Media files, data synchronisation, and remote backups, oh my! Home computing has advanced to a point where it's practical to run your own home server, and we're running down the five best tools for the job. The following server implementations cover a broad spectrum of solutions ranging from install-it-and-forget-it to tinker-your-way-to-perfection and everything in between.
FreeNas
FreeNAS is by the far the most bare bones home server software in the top five. More specifically, FreeNAS is an extremely minimal distribution of FreeBSD. How minimal, you ask? You can run FreeNAS off a 32MB flash drive. Designed to be an absolutely skeletal operating system to maximise the resources devoted to storage FreeNAS is great for when you want a simple operating system that leaves every hard drive bay and disk platter wide open for file storage goodness. Despite being so slim, FreeNAS is still feature packed, including support for BitTorrent and remote web-based file management via QuiXplorer; it even serves as the perfect iTunes music server. You can boo FreeNAS off nearly any media: hard drives, optical discs, floppy disks, and flash-based media.
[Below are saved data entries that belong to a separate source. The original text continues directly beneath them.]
ML-r2SCAN meta-GGA gives TiV5N3 [Cm] a bulk modulus of 258 GPa. ML-r2SCAN meta-GGA predicts that the (100) surface of CrThS3 [Pnma] (from the bulk band edges) has an ionization potential of 4.8 eV. ML-r2SCAN meta-GGA gives ZnS (110) covered by CaSi an interface energy E_int of -1.5 J/m². ML-r2SCAN meta-GGA predicts that amorphous Si20.8Y15.1O64.2 (remark: a learned potential made the glass) has an energy of formation per atom of -3.3 eV/atom. ML-r2SCAN meta-GGA gives the (111) facet of LuZnGaO4 [P2/m] a surface formation energy of 1.0 J/m². ML-r²SCAN+rVV10 with HSE06 band edges predicts that the cubic Laves phase PrPt2 (100)/orthorhombic LaInO3 (001) interface, coincidence cell 2 (remark: this method failed a lab check; 4f levels left out) has an n-type barrier height of 1.4 eV. ML-r2SCAN meta-GGA gives ScV2B4 [Immm] a G of 220 GPa. ML-r²SCAN+rVV10 predicts that Fr2K5O2I3 [I4/mmm] has a me* of 0.4 m_e.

Machine-learning estimates (not simulated directly)

When the (011) surface of Na(O2)2 (space group P-1) is calculated with ML-DFT-r2SCAN, the E_vac − E_VBM is 5.50 eV.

Task: estimate the ML-DFT (r2SCAN) result for tetragonal Au3BiCu6La3Sn2 (I4mm, tetragonal).
Answer: mean sound speed 1.9 km/s

Q: What does ML-DFT (r2SCAN) give for rhombohedral Ga2H3Ni7 (R-3m, rhombohedral)?
A: The mean sound speed is 3.2 km/s.

Task: estimate the ML-DFT (r2SCAN) result for hexagonal BaCoNaS2 (P-6c2, hexagonal).
Answer: mean sound speed 2.7 km/s

Q: What does ML-r2SCAN+U give for monoclinic BiCr3GaO11Tc (C2/c, monoclinic)?
A: The mean sound speed is 4.3 km/s.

ML estimates for known or invented materials (not simulated directly).

Im-3m Fe(110) on P-3m1 CaO2H2(0001); ML-r2SCAN+rVV10 with HSE06 band edges (remark: this method failed a lab check); n-type Schottky barrier 2.93 eV
RbLiSc2Te3Se [C2/m, no. 12], 300 K; ML-DFT-r2SCAN; lattice thermal conductivity without isotope scattering 1.70 W/(m K)
amorphous Al63Ta29Si8 oxide; ML-DFT-r2SCAN (remark: a learned potential made the glass); ΔE_form -3.05 eV/atom
Ag2Ni3(HPO4)(PO4)2 [Ima2, no. 46]; ML-r2SCAN+U and HSE06; static relative permittivity 8.8
CuZn(110)/SrHfO3(001) (orthorhombic perovskite type); ML-r2SCAN+rVV10 with HSE06 band edges; n-type Schottky barrier 2.17 eV
MgCl2(0001) [P-3m1]/Po(100) [Pm-3m] interface; ML-r2SCAN+rVV10 (remark: this method failed a lab check); ideal work of separation (W_sep) 0.20 J m⁻²
c-BN(001)–IrSi interface; ML-DFT-r2SCAN; interfacial energy 4.03 J m⁻²
amorphous In59B34Ge7 oxide; ML-r2SCAN+rVV10 (remark: a learned potential made the glass); per-atom formation energy -2.05 eV/atom
a-SiO2/a-HfO2 interface with V–Ti oxide interlayer (cation ratio 50:50); ML-DFT-r2SCAN (remark: a learned potential made the glass; this method failed a lab check; the HfO2 is largely crystalline); ΔVt -0.207 V
technetium iron silicide (Tc20FeSi42) [C2/m, no. 12]; ML-DFT-r2SCAN; bulk elastic modulus 224 GPa
vanadium molybdenum oxide (V2Mo2O11) [R-3m, no. 166]; ML-DFT-HSE06; predicted band gap Eg 1.96 eV
CdB2GeN4 [I-42m, no. 121], neutral N-site vacancy, at the N-rich extreme; ML-DFT-r2SCAN; formation enthalpy 2.55 eV
La0.5Bi0.5ScO3/LaScO3 on KTaO3(001); an ML model of a dielectric-dependent hybrid with spin–orbit coupling (remark: this method failed a lab check); conduction band offset ΔEc (positive if lower in La0.5Bi0.5ScO3) 1.51 eV
niobium cobalt palladium oxide (Nb4Co5PdO17) [C2/m, no. 12]; ML-r2SCAN+U; predicted band gap Eg 1.09 eV
MgCoGe2Pt2Rh2 [P4mm, no. 99]; ML-DFT-r2SCAN; bulk elastic modulus 188 GPa
ytterbium phosphide (YbP12) [Fm-3m, no. 225]; ML-DFT (LDA); shear modulus μ 31.8 GPa
a-SiO2/a-HfO2 interface with Pm–Ca oxide interlayer (cation ratio 75:25); ML-DFT-r2SCAN (remark: a learned potential made the glass; this method failed a lab check; the HfO2 is largely crystalline); ΔVt -0.666 V
Sc(0001)/Pt2Si(100) (ThH2 type); ML-r2SCAN+rVV10 (remark: this method failed a lab check); separation work 4.35 J m⁻²
amorphous In32Se56Te12; ML-r2SCAN+rVV10 (remark: a learned potential made the glass); per-atom formation energy -0.44 eV/atom
silicon yttrium titanium oxide glass (Y/(Si+Y+Ti) = 0.34, Ti/(Si+Y+Ti) = 0.07); ML-DFT-r2SCAN (remark: a learned potential made the glass); ΔE_form -3.24 eV/atom
In0.5625Al0.1875Ga0.25As/AlAs0.25Sb0.75 on InP(001); ML-HSE06 with spin–orbit coupling (remark: this method failed a lab check); conduction band offset ΔEc (positive if lower in In0.5625Al0.1875Ga0.25As) 0.73 eV
Cr2FePt9 intermetallic [P4/mmm, no. 123]; ML-DFT-r2SCAN; Drude plasma frequency 4.50 eV
titanium vanadium gallium carbide (Ti2V2GaC3) [P6_3/mmc, no. 194]; ML-DFT-r2SCAN; predicted band gap Eg 0.00 eV
rhodium hydride (RhH3) [P4/nmm, no. 129]; ML-DFT-r2SCAN; Drude plasma frequency 4.56 eV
# Approximate values from a learned model for known or invented materials (not first-principles results)

crystal, symmetry, method, remark, result
GaHfNi2, P4/mmm, ML-DFT-r2SCAN, -, formation energy per atom -0.47 eV atom⁻¹
6H silicon carbide (0001)B on top of arsenic telluride (001), -, ML-r2SCAN+rVV10 with HSE06 band edges, -, valence band offset E_v(film) − E_v(substrate) -1.08 eV
a-Si12Sb6Te43S39 (at.%), -, ML-r2SCAN+D3, a learned potential made the glass, predicted band gap (tail states excluded) 1.29 eV
W-doped Al at 800 K, -, ML-DFT-r2SCAN, -, grain boundary segregation free energy -0.35 eV
a-(Ta2O5)0.426(La2O3)0.313(PbO)0.261, -, ML-r2SCAN with HSE06's shift, a learned potential made the glass; this method failed a lab check, predicted Tauc gap energy E_T 4.37 eV
CrHfN4Na2, Cc, ML-DFT-r2SCAN, -, effective mass of electrons 1.60 mₑ
"Cmcm SnSe(010) on Fd-3m Si(111), fit 2", -, ML-r2SCAN+rVV10 with HSE06 band edges, -, valence band offset E_v(film) − E_v(substrate) 0.20 eV
a-Ta11As21Te68 (at.%), -, ML-r2SCAN+rVV10, a learned potential made the glass, material density 5.80 g/cm^3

# ML estimates for known or invented materials (not simulated directly)

We ran an ML model of a dielectric-dependent hybrid with spin–orbit coupling on the β-Al1.25In0.5Ga0.25O3/β-In0.5Al0.5GaO3 heterojunction on a (−201) β-Al0.25In1.75O3 substrate (remark: this method failed a lab check) and found that its hole barrier from the first layer into the second is -0.3 eV.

According to ML-GGA-PBEsol, FeZn<sub>3</sub> in No. 136 has an intrinsic resistivity at 300 K of 49 micro-ohm cm. At the ML-PBEsol with spin–orbit coupling level, Hf4Zr6Al2C3N in P63mc shows an intrinsic resistivity at 300 K of 69 micro-ohm cm. At the ML-r2SCAN meta-GGA level, Y<sub>5</sub>AlSi<sub>2</sub> in No. 140 shows an intrinsic resistivity at 300 K of 126 micro-ohm cm. According to ML-r2SCAN meta-GGA, Zr<sub>6</sub>Sc<sub>6</sub>GaTe<sub>5</sub>As<sub>3</sub> in No. 115 has an intrinsic resistivity at 300 K of 38 micro-ohm cm.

Compound & Symmetry & Functional & Bulk elastic modulus [GPa] \\
\hline
C₈H₁₅N₃O₃S & P1 & ML-r²SCAN+rVV10 & 15 \\
Cs₂CoSe₂ & I4₁/amd & ML-r²SCAN+rVV10 & 22 \\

Predictions of a model fitted to DFT (not simulated directly):

| Compound | Symmetry | Case | Functional | Remark | Result |
|---|---|---|---|---|---|
| K3BiAs2OF14 | Cmcm | at 300 K | ML-r2SCAN | - | lattice contribution to thermal conductivity in the isotopically pure limit 0.53 W m⁻¹ K⁻¹ |
| Rb₂LiBiO₃ | No. 11 | - | ML-r2SCAN | - | isotopically pure average lattice thermal conductivity at room temperature (r2SCAN, BTE) 1.12 W m⁻¹ K⁻¹ |
| La4In3Sn | Pmm2 | - | ML-r2SCAN | - | G 27.3 GPa |
| Re₄Ge₇ | No. 139 | - | ML-r2SCAN | without LO-TO splitting | highest Γ-point phonon frequency 306 cm^-1 |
Compound & Theory & Specific mass [g/cm3] \\
\hline
amorphous germanium-silicon-selenium-sulfur (26 at.% Ge, 10 at.% Si, 44 at.% Se and 20 at.% S) & an ML model of a learned potential & 3.48 \\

According to ML-r2SCAN+rVV10 with HSE06 band edges, Cu₃Au(111) bonded to zircon-structured HfSiO₄(100) has an n-type Schottky barrier of 2.75 eV.
At the ML-r2SCAN+rVV10 with HSE06 band edges level, CuPd(110) bonded to zinc blende-structured BAs(110) shows an n-type Schottky barrier of 1.52 eV.
According to ML-r2SCAN+rVV10 with HSE06 band edges, Cd(0001) bonded to Sr-terminated orthorhombic perovskite-structured SrHfO₃(101) has an n-type Schottky barrier of 2.71 eV.
At the ML-r2SCAN+rVV10 with HSE06 band edges level, Pt₃Sn(111) bonded to β-YF3-structured YF₃(001) shows an n-type Schottky barrier of 4.96 eV.
At the ML-r2SCAN+rVV10 with HSE06 band edges level, Pd(111) bonded to fluorite-structured ThO₂(111) shows an n-type Schottky barrier of 3.15 eV.
According to ML-r2SCAN+rVV10 with HSE06 band edges, Au(001) bonded to K2NiF4-structured Sr₂TiO₄(001) has an n-type Schottky barrier of 1.66 eV.
According to ML-r2SCAN+rVV10 with HSE06 band edges, Tl(0001) bonded to scheelite-structured CaWO₄(001) has an n-type Schottky barrier of 0.81 eV.
According to ML-r2SCAN+rVV10 with HSE06 band edges, Sn(100) bonded to monoclinic tungsten trioxide-structured WO₃(001) has an n-type Schottky barrier of 0.21 eV.
At the ML-r2SCAN+rVV10 with HSE06 band edges level, Os(0001) on PbF2(111) (fluorite structure) shows an n-type Schottky barrier of 2.59 eV.
At the ML-r2SCAN+rVV10 with HSE06 band edges level, Be(0001) on Zr-ended CaZrO3(010) (orthorhombic perovskite structure) shows an n-type Schottky barrier of 2.20 eV.
At the ML-r2SCAN+rVV10 with HSE06 band edges level, Mo(110) bonded to SrO-terminated cubic perovskite-structured SrTiO₃(001) shows an n-type Schottky barrier of 0.20 eV.
According to ML-r2SCAN+rVV10 with HSE06 band edges, Re(0001) on BeAl2O4(101) (olivine structure) has an n-type Schottky barrier of 4.55 eV.
At the ML-r2SCAN+rVV10 with HSE06 band edges level, Pb(111) bonded to fluorite-structured CaF₂(111) shows an n-type Schottky barrier of 3.60 eV.
At the ML-r2SCAN+rVV10 with HSE06 band edges level, Ni(111) on PbF2(110) (fluorite structure) shows an n-type Schottky barrier of 2.43 eV.
At the ML-r2SCAN+rVV10 with HSE06 band edges level, RuAl(110) bonded to X1 oxyorthosilicate-structured La₂SiO₅(100) shows an n-type Schottky barrier of 2.64 eV.
At the ML-r2SCAN+rVV10 with HSE06 band edges level, Sn(100) bonded to rock salt-structured MgO(001) shows an n-type Schottky barrier of 3.94 eV.
According to ML-r2SCAN+rVV10 with HSE06 band edges, TiN(001) bonded to rock salt-structured BaO(001) has an n-type Schottky barrier of 0.32 eV.
At the ML-r2SCAN+rVV10 with HSE06 band edges level, Al(111) bonded to rock salt-structured BaO(001) shows an n-type Schottky barrier of 0.36 eV.
At the ML-r2SCAN+rVV10 with HSE06 band edges level, Mg(0001) on AlPO4(10−12) (berlinite structure) shows an n-type Schottky barrier of 2.00 eV.
According to ML-r2SCAN+rVV10 with HSE06 band edges, Na(110) bonded to SiO₂(111) (α-cristobalite type) has an n-type Schottky barrier of 2.76 eV.
According to ML-r2SCAN+rVV10 with HSE06 band edges, Rh(001) bonded to matlockite-structured LaOBr(001) has an n-type Schottky barrier of 1.69 eV.
At the ML-r2SCAN+rVV10 with HSE06 band edges level, Re(0001) on ThO2(110) (fluorite structure) shows an n-type Schottky barrier of 2.77 eV.
At the ML-r2SCAN+rVV10 with HSE06 band edges level, Ag(001) bonded to andalusite-structured Al₂SiO₅(101) shows an n-type Schottky barrier of 2.66 eV.
At the ML-r2SCAN+rVV10 with HSE06 band edges level, Sn(100) bonded to orthorhombic perovskite-structured NaTaO₃(001) shows an n-type Schottky barrier of 0.07 eV.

ML-r²SCAN+rVV10 gives FrRbPb2Br6 in C2221 (at 300 K) a κ_L at 100 nm grain size of 0.346 W/(m·K).
ML-r²SCAN+rVV10 gives LaMgAuTe3 in P21/m, #11 (at 300 K) a κ_L at 100 nm grain size of 0.68 W/(m·K).
ML-r2SCAN gives RbY3F10 in P63mc, #186 (at 300 K) a κ_L at 100 nm grain size of 1.59 W/(m·K).
ML-r2SCAN predicts that TbN in Fm-3m (at 300 K) has a κ_L at 100 nm grain size of 11.8 W/(m·K).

# Machine-learning estimates for real and hypothetical materials

When PaMnLaO6 (P312) is calculated with ML-HSE06, the refractive index is 2.17. When Ti4Zn2SiNi2O14 (R3) is calculated with ML-HSE06, the magnetization M is 0.001 μ_B/atom. We ran ML-r2SCAN+rVV10 on PtP2Se6 (Fddd) (temperature: 300 K) and found that its median mean free path of heat carriers is 53 nm. We ran ML-r²SCAN on Sr20BSb2Pt3C6 (Pmmm) and found that its Fermi-level density of states is 0.334 per eV per atom. We ran ML-r²SCAN on Pt2La7S2 (Imm2) and found that its predicted fundamental gap including spin–orbit effects is 0.00 eV. When NiCo4Mg2As2 (R-3m) is calculated with ML-r²SCAN, the bulk-to-shear modulus ratio is 1.82. When KVO6Se (P2_12_12_1) (temperature: 300 K) is calculated with ML-r²SCAN, the phononic part of the thermal conductivity is 1.03 W/m·K. We ran ML-r2SCAN shifted to the HSE06 gap on Zn7Ti8PN17 (Cmce) and found that its direct contribution to the absorption coefficient at 589 nm is 0.1 per μm. When Fe3VMnO8 (Pnma) is calculated with ML-r2SCAN+U, the maximum phonon frequency is 886 cm-1. When CuScGe2SeS5 (P-1) is calculated with ML-r²SCAN, the κL,min is 0.599 W/m·K. When SrCaNiP2O8 (P-1) (temperature: 300 K) is calculated with ML-r2SCAN+U, the Cv-weighted anharmonic phonon linewidth as % of frequency is 2.56. We ran ML-r2SCAN+rVV10 shifted to the HSE06 gap on BaNaSbSe3 (P2_1/c) and found that its direct contribution to the absorption coefficient at 589 nm is 0.0 per μm. When C12Li15Cl2NO2Sn (Cc) is calculated with ML-r2SCAN+rVV10 shifted to the HSE06 gap, the long-wavelength refractive index is 1.98. When Al on As's site in LaAs2 (Cc) (in the growth that favours it most) is calculated with ML-r2SCAN with HSE06 band edges (remark: further charges may be stable), the formation energy E_f of the defect with charge -1 for a Fermi level at the top of the valence band is 2.77 eV. We ran ML-r2SCAN+rVV10 shifted to the HSE06 gap on SnRaTe2 (P2_1/c) and found that its refractive index nc at 589 nm is 3.68. When RhNiGd12Se2S2 (Pnma) is calculated with ML-r2SCAN+rVV10, the ρλ along the most favorable axis is 27.4 ×10⁻¹⁶ Ω m². When an In_{Y} center in InYSrSe3 (Cmcm) (optimal growth conditions for forming the defect) is calculated with ML-r2SCAN+rVV10 with HSE06 band edges (remark: further charges may be stable), the formation energy E_f of the defect with charge -1 for a Fermi level at the top of the valence band is 1.28 eV. When MoBaF6 (P-1) is calculated with ML-r2SCAN+U, the pressure derivative of the band gap is -8 meV/GPa. When Na3BrO4 (Pmn2_1) is calculated with ML-r2SCAN shifted to the HSE06 gap, the direct contribution to the absorption coefficient at 589 nm is 0.0 per μm. When Pt3Ni3V2 (Pmmm) is calculated with ML-r²SCAN, the bulk-to-shear modulus ratio is 2.05. We ran ML-r²SCAN on Zn2PdSc3 (P4/mmm) and found that its elastic tensor component C44 is 62.5 GPa. We ran ML-r2SCAN+rVV10 on Tc2SnTe2Se4 (P3m1) and found that its ab-plane effective electron mass is 0.55 m₀. When hexagonal close-packed Os(0001) on top of trigonal SiTe2(01-11), fit 4 is calculated with ML-r2SCAN+rVV10, the d_min (film–substrate) is 2.47 Å. We ran ML-r2SCAN+rVV10 with HSE06 band edges on S on Sb's site in SbI3 (R-3) (remark: further charges may be stable) and found that its trap depth Ec − Et (+/0) is 1.80 eV.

According to ML-r2SCAN+rVV10, monoclinic BiScO3 (010) on trigonal PtS2 (0001) has an interface dipole potential step ΔV of 0.10 eV.

At the ML-r2SCAN+rVV10 level, CoAl(110) on NbN(001) (rock salt structure) (remark: this method failed a lab check) shows a work of adhesion (limited to the metal's work of cohesion) of 2.49 J m-2.

According to ML-r2SCAN+rVV10, Sr5Mg10Zn2Hg3Se20 (I-42m) (at 300 K) has a Λ_median of heat-carrying phonons of 6.4 nm.

According to ML-r²SCAN, orthorhombic Sr2Mg5Au3 (#36) has a dip reflectance of 63.4 %.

It has support for both hardware and software based RAID, disk encryption, and management of groups and users via local authentication or Microsoft Domains. Even an old dusty Pentium III can become a headless file-serving powerhouse with the addition of a basic $20 SATA PCI card to pack it full of modern hard drives, thanks to FreeNAS's scant 96MB of RAM requirements.
Apache
Apache is the only entry in the top five that isn't a completely stand alone server package. Apache is, however, open source and cross platform; it support a dozen operating systems; and it's the backbone of many of your fellow readers' home server operations. Because of its widespread adoption and extreme compatibility with a variety of platforms, we're including it here. No matter what operating system you throw on your home server, you're almost guaranteed that you can run Apache on it.